All along, his detractors have been chipping away. Geographer Jamie Peck penned the most exhaustive broadside, Struggling with the Creative Class, in 2005. Conservatives have questioned Florida’s elevation of gay-friendliness as an economic driver and noted that, by some measures, yuppie idylls like San Francisco and Boston have lagged behind unhip, low-tax bastions like Houston and Charlotte, North Carolina. Liberal critics have noted that his creative hubs suffer high inequality, and argued that other cities should develop their own human capital — including that of the low-income minorities who have little place in Florida’s universe — instead of chasing a finite number of laptop professionals.

In a standard version of this critique, Amy Liu of the Brookings Institution — with which Florida was once affiliated — praises him for debunking “smoke-stack chasing” as economic development but says he has replaced that with another flawed “attraction” strategy. “The problem is that he omits a whole group of cities and parts of the country that would never be magnets for talent,” she says. “Most of the places that really need economic development are cities that must grow skills and talent from within.”

…it’s another thing for Florida now to be declaring, from his high-profile perch, that many of these same cities are not part of the country’s strategy for future growth simply because their prospects as creative magnets are too daunting….

“It’s funny that the roots [of his argument] were in Pittsburgh — which is now lauded as the only [city] that believed in itself enough to reinvent itself.”

via The Ruse of the Creative Class | The American Prospect.

The idea of an economy based purely on knowledge workers is only relevant if you have a population of people capable of being knowledge workers. This is the part that Florida ignored. What do you do with the elevator attendants in the information age?

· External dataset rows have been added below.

According to r²SCAN ΔSCF, a Ga atom (neighbours O at 1.81, 1.86, 1.91 and 1.92 Å; nearest metal Ga at 2.78 Å; 2.18 Å from the defect) at an O vacancy (charge +2; the missing O was bonded to 3 Ga; nearest metals Ga at 2.2 Å, Ga at 2.2 Å, Ga at 2.8 Å, Ga at 3.3 Å and Zn at 3.4 Å) in amorphous Ga-Zn-O with Ga:Zn = 2:1 (remark: not checked against measurements; a learned potential made the glass; includes a lasting rearrangement of the glass; without the cell's charged background, about 0.2 eV higher per unit of positive charge) has a core-level Ga 2p binding-energy shift (relative to its element's mean in the defect-free film) of 0.65 eV.
At the LAK ΔSCF on r²SCAN geometries level, the nearest metal to an H on metal at interstitial H (charge -1) in a-InGaZnO4 (low density, 5.24 g/cc) (remark: not checked against measurements; a learned potential made the glass; without the cell's charged background, about 0.2 eV higher per unit of positive charge; most sites probably have a lower form) shows a core-level Ga 2p binding-energy shift (relative to its element's mean in the defect-free film, mean over 10 sites where that is Ga) of -0.14 eV, a core-level Ga 2p binding-energy shift (relative to its element's mean in the defect-free film, lowest of 10 sites where that is Ga) of -0.59 eV, a core-level Ga 2p binding-energy shift (relative to its element's mean in the defect-free film, highest of 10 sites where that is Ga) of 0.18 eV, a core-level Ga 2p binding-energy shift (relative to its element's mean in the defect-free film, mean over the 5 sites where it's bonded to 3 O and 1 H) of -0.12 eV and a core-level Ga 2p binding-energy shift (relative to its element's mean in the defect-free film, mean over the 5 sites where it's bonded to 4 O and 1 H) of -0.16 eV.
According to HSE06 ΔSCF on r²SCAN geometries, a Ga atom (neighbours O at 1.82, 1.82, 1.85 and 1.90 Å; nearest metal Zn at 2.70 Å; 3.07 Å from the defect) at interstitial H (charge +1; as a hydroxyl; nearest metals Zn at 2.4 Å, Zn at 2.5 Å, Zn at 2.7 Å, Ga at 3.1 Å and Ga at 3.1 Å) in amorphous In-Ga-Zn oxide (In:Ga:Zn = 1:2:1) (remark: not checked against measurements; a learned potential made the glass; without the cell's charged background, about 0.2 eV higher per unit of positive charge) has a core-level Ga 2p binding-energy shift (relative to its element's mean in the defect-free film) of -0.15 eV.
According to LAK ΔSCF on r²SCAN geometries, a Ga atom (with a share of the trapped electrons; neighbours O at 1.92, 2.04 and 2.27 Å; nearest metal Ga at 2.49 Å; 4.92 Å from the defect) at interstitial H (charge -1; as a hydroxyl; nearest metals Ga at 2.3 Å, Ga at 2.5 Å, Ga at 2.6 Å, Ga at 2.9 Å and Ga at 3.2 Å) in Ga2O3 with an amorphous structure (remark: not checked against measurements; a learned potential made the glass; metals trap two of the electrons, and in HSE06 such forms are almost never as stable as charge +1; includes a lasting rearrangement of the glass; without the cell's charged background, about 0.2 eV higher per unit of positive charge) has a core-level Ga 2p binding-energy shift (relative to its element's mean in the defect-free film) of -0.96 eV.
According to HSE06 ΔSCF on r²SCAN geometries, a Ga atom (neighbours O at 1.79, 1.79, 1.85 and 1.93 Å; nearest metal Zn at 2.84 Å) in amorphous In-Ga-Zn oxide (In:Ga:Zn = 1:3:6) (defect-free, quenched sample 2) (remark: not checked against measurements; a learned potential made the glass) has a core-level Ga 2p binding-energy shift (relative to its element's mean in the defect-free film) of 0.04 eV.
At the LAK ΔSCF on r²SCAN geometries level, a Ga atom (with a share of the trapped electrons; neighbours O at 1.90, 1.94 and 1.97 Å; nearest metal In at 2.75 Å; 1.58 Å from the defect) at an O vacancy (charge 0; the missing O was bonded to 3 In and 1 Ga; nearest metals Ga at 1.6 Å, In at 1.9 Å, In at 2.4 Å, In at 2.4 Å and Ga at 3.5 Å) in a-In–Ga–Zn–O with cation ratio In:Ga:Zn = 2:1:2 (remark: not checked against measurements; a learned potential made the glass) shows a core-level Ga 2p binding-energy shift (relative to its element's mean in the defect-free film) of -0.31 eV.
At the r²SCAN ΔSCF level, a Ga atom (neighbours O at 1.83, 1.94, 1.95, 1.98 and 2.01 Å; nearest metal Zn at 3.07 Å) in a-In–Ga–Zn–O with cation ratio In:Ga:Zn = 4:2:3 (non-defective cell, melt-quench realization 5) (remark: not checked against measurements; a learned potential made the glass) shows a core-level Ga 2p binding-energy shift (relative to its element's mean in the defect-free film) of 0.28 eV.
At the HSE06 ΔSCF on r²SCAN geometries level, a Ga atom (with a share of the trapped electrons; neighbours O at 1.84, 1.94, 2.04 and 2.12 Å; nearest metal In at 2.76 Å; 1.73 Å from the defect) at an O vacancy (charge 0; the missing O was bonded to 3 In and 1 Ga; nearest metals Ga at 1.7 Å, In at 2.0 Å, In at 2.5 Å, In at 2.7 Å and In at 3.2 Å) in amorphous In-Ga-O with In:Ga = 1:1 (remark: not checked against measurements; a learned potential made the glass; it may ionize in a larger cell) shows a core-level Ga 2p binding-energy shift (relative to its element's mean in the defect-free film) of -1.00 eV.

DFT results

1. monoclinic Hf5C4N in No. 12, Mo_Hf defect (site 1 of 3), 1 in every 15 substituted: DFT-LDA (remark: doubtful: it includes the strain energy of another functional's geometry) substitution energy 2.8 eV
2. tetragonal Cu2Te2O5Cl2 in No. 81: HSEsol (remark: not the ground state) calculated gap between filled and empty levels 2.985 eV, largest spin moment on one atom 0.724 μB [measured: ordered moment = 0.67 μB (single crystal, for Cu, 1.5 K, single-crystal neutron diffraction)]
3. monoclinic Sc2GeO5 in No. 15, neutral V_Sc defect (site 3 of 3), 48 atoms per supercell, pure elements as reference: MACE-MPA-0 (machine-learned potential) formation energy 12.8 eV
4. orthorhombic intermetallic ScCo2Ga3 in No. 63: HISS calculated band gap 0.0 eV
5. monoclinic intermetallic Ir2SnPb7 in No. 8: DFT-LDA (remark: doubtful: it includes the strain energy of another functional's geometry) energy of mixing from IrSn4 and IrPb4 in the P4/nbm structure 3.147 meV/atom
6. monoclinic In5GaAs2Sb4 in No. 6, Sn_Sb defect (site 4 of 4), 1 in every 8 substituted: r2SCAN+SOC (remark: doubtful: it includes the strain energy of another functional's geometry) substitution energy 0.3 eV
7. hexagonal Hf3Rh3Ni2B (hafnium rhodium nickel boride) in No. 189, neutral Rh_Ni defect, 27-atom simulation cell: HSE density of states within about 0.4 eV of the Fermi level 0.319 states/eV per atom
8. orthorhombic intermetallic Pd2PtSn2 (100) surface in No. 36, 8.6 Å thick: r²SCAN density of states within about 0.2 eV of the Fermi level 0.481 states/eV per atom
9. Sr14CaMg in P4/mmm, neutral H interstitial, 32-atom cell, from the pure elements: GGA-PBEsol formation energy -0.8 eV
10. rhombohedral CuGePSe (11-20) surface in No. 160, 13.4 Å thick: r2SCAN+SOC (remark: doubtful: it includes the strain energy of another functional's geometry) surface energy 0.6 J/m²
11. HfVS2Se2, neutral Hf vacancy in a sheet, 36-atom cell, from the pure elements: SevenNet-0 (machine-learned potential) formation energy 5.1 eV
12. Ti4CoPd in P4/mmm, neutral Ti vacancy (14-fold site), 24-atom cell, from the pure elements: PET-OMat-S (machine-learned potential) formation energy 2.5 eV
13. TaRh8 in I4/mmm: N12 (remark: doubtful: it includes the strain energy of another functional's geometry) formation energy -0.2 eV per atom
14. Pt2Se3Te in P1, neutral Pt vacancy (next to 4 Se and 2 Te), 36-atom cell, from the pure elements: rVV10 formation energy 2.0 eV
15. tetragonal MgIn2Se4 (magnesium indium selenide) in No. 121, S_Se defect, doped with 3.12% sulfur: DD-RSH-CAM (remark: doubtful: the k-mesh, or the interpolation on it, may be too coarse) calculated widest gap near the Fermi level 2.456 eV, calculated gap between filled and empty levels 2.456 eV
16. high-pressure clinoenstatite (magnesium metasilicate) in No. 15, Fe_Si defect, doped with 25% iron: r²SCAN (remark: doubtful) calculated widest gap near the Fermi level 2.135 eV [measured: undoped MgSiO3 (enstatite, Pbca): band gap = 8.8 eV (300 K, normal-incidence specular reflectance)]
17. rhombohedral BaHf4S8 (barium hafnium sulfide) in No. 166: HSE density of states within about 0.4 eV of the Fermi level 0.288 states/eV per atom
18. GeTe (germanium(II) telluride), freestanding sheet: vdW-DF3-opt2 ionization potential 4.8 eV
19. cubic intermetallic TaWCr2 in No. 225: r2SCAN+rVV10 density of states within about 0.4 eV of the Fermi level 0.590 states/eV per atom
20. monoclinic intermetallic Ca4AlSn3 in No. 15, Zr_Ca defect, 1 in every 16 substituted: vdW-DF2 density of states within about 0.4 eV of the Fermi level 0.355 states/eV per atom
21. Hf3NbCN2 in Imm2: MACE-MPA-0 (machine-learned potential) volume 13 Å³ per atom
22. hexagonal intermetallic BaGa in No. 194, neutral V_Ga defect, 24-atom simulation cell: optB88-vdW (remark: doubtful) density of states within about 0.4 eV of the Fermi level 0.819 states/eV per atom
23. rhombohedral ScCuOS (11-20) surface in No. 166, 7.2 Å thick: HISS electron affinity 3.3 eV
24. monoclinic Rb2MgZn2Se4 (rubidium magnesium zinc selenide) in No. 12, (010) slab, 6.0 Å thick: HISS calculated smallest direct gap 1.806 eV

Computed values

Formula & Symmetry & Case & Functional & Remark & Result & observed \\
\hline
Al2AsSb & R3m & - & DFT (LDA) & - & atomic volume 25.3 Å^3/atom & - \\
AgP$_{2}$BiS$_{6}$ & - & sheet, constrained to the AgP$_{2}$BiSe$_{6}$ lattice & PET-OMAD-S (machine-learned potential) & without LO-TO splitting & top zone-centre optical mode 548 cm⁻¹ & - \\
orthorhombic Ni$_{5}$Al$_{3}$ & Cmmm & (001) plane strained biaxially by -2% & EAM (force field) & - & elastic strain energy 8.325 meV atom⁻¹; ⟨σ$_{∥}$⟩ (tension positive) -6.068 GPa & - \\
monoclinic ordered Sr$_{0.25}$Ca$_{0.75}$O & C2/m & - & DFT-PBE & - & atomic volume 15.0 Å^3/atom & - \\
hafnium tin telluride HfSnTe₄ & I4̄ & - & PBE0@PBE & - & calculated minimum direct energy gap 1.893 eV & - \\
monoclinic sodium hydroxide & - & - & DFT-PBEsol & - & calculated E$_{g}$ 2.98 eV & - \\
hexagonal Mg$_{2}$SbI & P$\bar{6}$m2 & under 0.5 GPa & DFT-PBEsol & - & atomic volume 27.7 Å^3/atom & - \\
tetragonal GeBiGaSe$_{4}$ & I$\bar{4}$m2 & - & PET-OMat-S (machine-learned potential) & without LO-TO splitting & top zone-centre optical mode 170 cm⁻¹ & - \\
HfTiC2 & P4/mmm & - & DFT-PBE & - & ρ$_{calc}$ 9.060 g/cm^3; average nearest-neighbor distance 2.250 Å; cell parameter a 3.193 Å; lattice parameter c 4.500 Å; mean distance d$_{avg}$ of the 6 nearest atoms from the Ti site 2.255 Å & - \\
tetragonal Hf$_{3}$Zr$_{3}$WN$_{7}$ & I4mm & - & PET-OMAD-S (machine-learned potential) & - & stiffness matrix element C44 82.53 GPa; Poisson's ratio (Voigt–Reuss–Hill average) 0.290; speed of sound (longitudinal, polycrystalline) 6.139 km s⁻¹; aggregate shear-wave velocity V$_{S}$ 3.338 km s⁻¹; Θ$_{D}$ (elastic) 493.5 K & - \\
orthorhombic ordered W$_{0.375}$Mo$_{0.625}$N & Pmm2 & Pmm2 ordering, 44% unlike pairs & DFT-r2SCAN & - & ρ$_{calc}$ 11.83 g/cm^3; average nearest-neighbor distance 2.151 Å; cell parameter a 2.838 Å; cell parameter along the b axis 11.47 Å; lattice parameter c 4.931 Å & - \\
cubic barium chloride & Fm$\bar{3}$m & -1.5% [001] uniaxial strain & PET-MAD-S 1.6 (machine-learned potential) & - & atomic volume 32.7 Å^3/atom & unstrained BaCl2 (Fm-3m): volume = 32.95 Å³/atom (diffraction) \\
hexagonal Cu$_{3}$Sn & P6$_{3}$/mmc & (0001) plane strained biaxially by -3% & DFT (LDA) & doubtful & elastic strain energy 16.30 meV atom⁻¹ & - \\
monoclinic ordered Sn$_{0.125}$Si$_{0.875}$C & Pm & - & DFT-PBEsol & - & harmonic mean of the directional hole effective masses 0.651 m_e & - \\
trigonal In$_{6}$NP$_{3}$Sb$_{2}$ & P3m1 & -1.6% [1$\bar{1}$00] uniaxial strain & DFT-PBE & - & calculated E$_{g}$ 0.00 eV & - \\
B20 manganese monosilicide & - & - & AM05 & doubtful & atomic volume 11.1 Å^3/atom & volume = 11.82 Å³/atom (diffraction) \\
rhombohedral ordered Ga$_{1.5}$Al$_{0.5}$O$_{3}$ & R3 & (0001) plane strained biaxially by +0.8% & DFT-PBEsol & - & harmonic mean of the directional hole effective masses 1.574 m_e; elastic strain energy 1.778 meV atom⁻¹; ⟨σ$_{∥}$⟩ (tension positive) 3.780 GPa & - \\
monoclinic zirconium tetrabromide & P2/c & - & GLLB-SC & doubtful & harmonic mean of the directional hole effective masses 1.290 m_e & - \\
monoclinic Pd$_{3}$IrPt$_{2}$Ge$_{3}$ & Pm & (010) plane strained biaxially by -1.5% & PET-OMat-S (machine-learned potential) & - & atomic volume 15.5 Å^3/atom & - \\
tetragonal tellurium dioxide & P4$_{3}$2$_{1}$2 & - & DFT-PBE & - & E − E(P41212) 0.00 meV atom⁻¹ & - \\
monoclinic ordered Sc$_{0.25}$Ga$_{0.25}$Al$_{0.5}$N & Pm & +1.8% shear deformation between [001] and [010] & DFT-PBE & - & elastic strain energy 0.871 meV atom⁻¹; shearing stress (τ) 1.311 GPa & - \\
cubic mercury selenide & F$\bar{4}$3m & constrained to the HgS lattice & DFT (LDA) & - & stiffness matrix element C44 -0.14 GPa & unstrained HgSe (F-43m): C44 = 22.01 GPa (300 K, 10 MHz ultrasonic pulse-echo) \\
trigonal SnPtS$_{4}$ & P3m1 & - & MACE-MPA-0+D3(BJ) (machine-learned potential) & - & lowest ω$_{opt}$(Γ) (< 0 if imaginary) 23.10 cm⁻¹ & - \\
Sc2YAlO6 & R3 & - & DFT-PBE & - & E$_{f}$ -3.34 eV/atom & - \\
orthorhombic Be$_{3}$ZnO$_{4}$ & Amm2 & uniaxially strained by +2.25% along [010], zero transverse strain & MACE-MPA-0 (machine-learned potential) & - & elastic strain energy 3.424 meV atom⁻¹; axial stress under uniaxial loading (tensile positive) 5.587 GPa & - \\
CdSiCS & P3m1 & -1.5% uniaxial strain along [0001] & DFT-PBE & without LO-TO splitting & top zone-centre optical mode 611 cm⁻¹ & - \\
double perovskite Cs$_{2}$InSbBr$_{6}$ & - & - & rev-vdW-DF2 & - & calculated E$_{g}$ 0.00 eV & - \\
WS3 & P6/mmm & - & DFT-r2SCAN & - & D(E) averaged from about 0.4 eV below to about 0.4 eV above E$_{F}$ 0.484 states/eV per atom & - \\
alpha-PbO2-type SnO2 & Pbcn & - & DFT-PBEsol & - & cell parameter a 4.747 Å; cell parameter along the b axis 5.757 Å; lattice parameter c 5.254 Å; ρ$_{calc}$ 6.971 g/cm^3; average nearest-neighbor distance 2.043 Å & a = 4.714, b = 5.727, c = 5.214 Å (powder, X-ray diffraction, on the paper's own axes); SnO2 (phase not stated): density = 6950 kg/m³ (tetragonal) \\
orthorhombic Sc$_{2}$ZrAs$_{2}$S$_{2}$ & Pmmm & under biaxial strain of +3% in the (010) plane, other dimensions fixed & SevenNet-l3i5 (machine-learned potential) & - & elastic strain energy 22.91 meV atom⁻¹; ⟨σ$_{∥}$⟩ (tension positive) 5.274 GPa & - \\
trigonal Ag$_{2}$AuCl$_{3}$ & P$\bar{3}$m1 & - & DFT-PBE & doubtful: the gap is so narrow that the bands may be crossed or inverted & calculated minimum direct energy gap 0.302 eV & - \\
tetragonal PtMnSb & I$\bar{4}$m2 & - & DFT-PBEsol & not the ground state & D(E) averaged from about 0.4 eV below to about 0.4 eV above E$_{F}$ 0.485 states/eV per atom; maximum local spin moment 3.883 μ_B & PtMnSb (F-43m): ordered moment = 4.02 μB (for Mn, XMCD sum rules) \\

And here is the key: The idea of luring business by marketing or with incentives is absolute bunk. Advertising that Dayton is a great place to live and work- doesn’t work unless people believe it. The idea of buying business with incentives is also pointless- since other places have bigger checkbooks- just ask NCR. Until Dayton starts to believe in itself- there will be no reinvention- and the way that happens is from within. We need to attack our own problems of too many fiefdoms, and refocus on delivering first-class living experiences. If you need an example- I point to Kettering with good schools and great athletic and arts programs for its residents. I point to the works of Five Rivers Metroparks and their bike paths, parks and programs.

If you want this city of your dreams- it’s time to start making the best use of what we have here. Richard Florida was never the answer.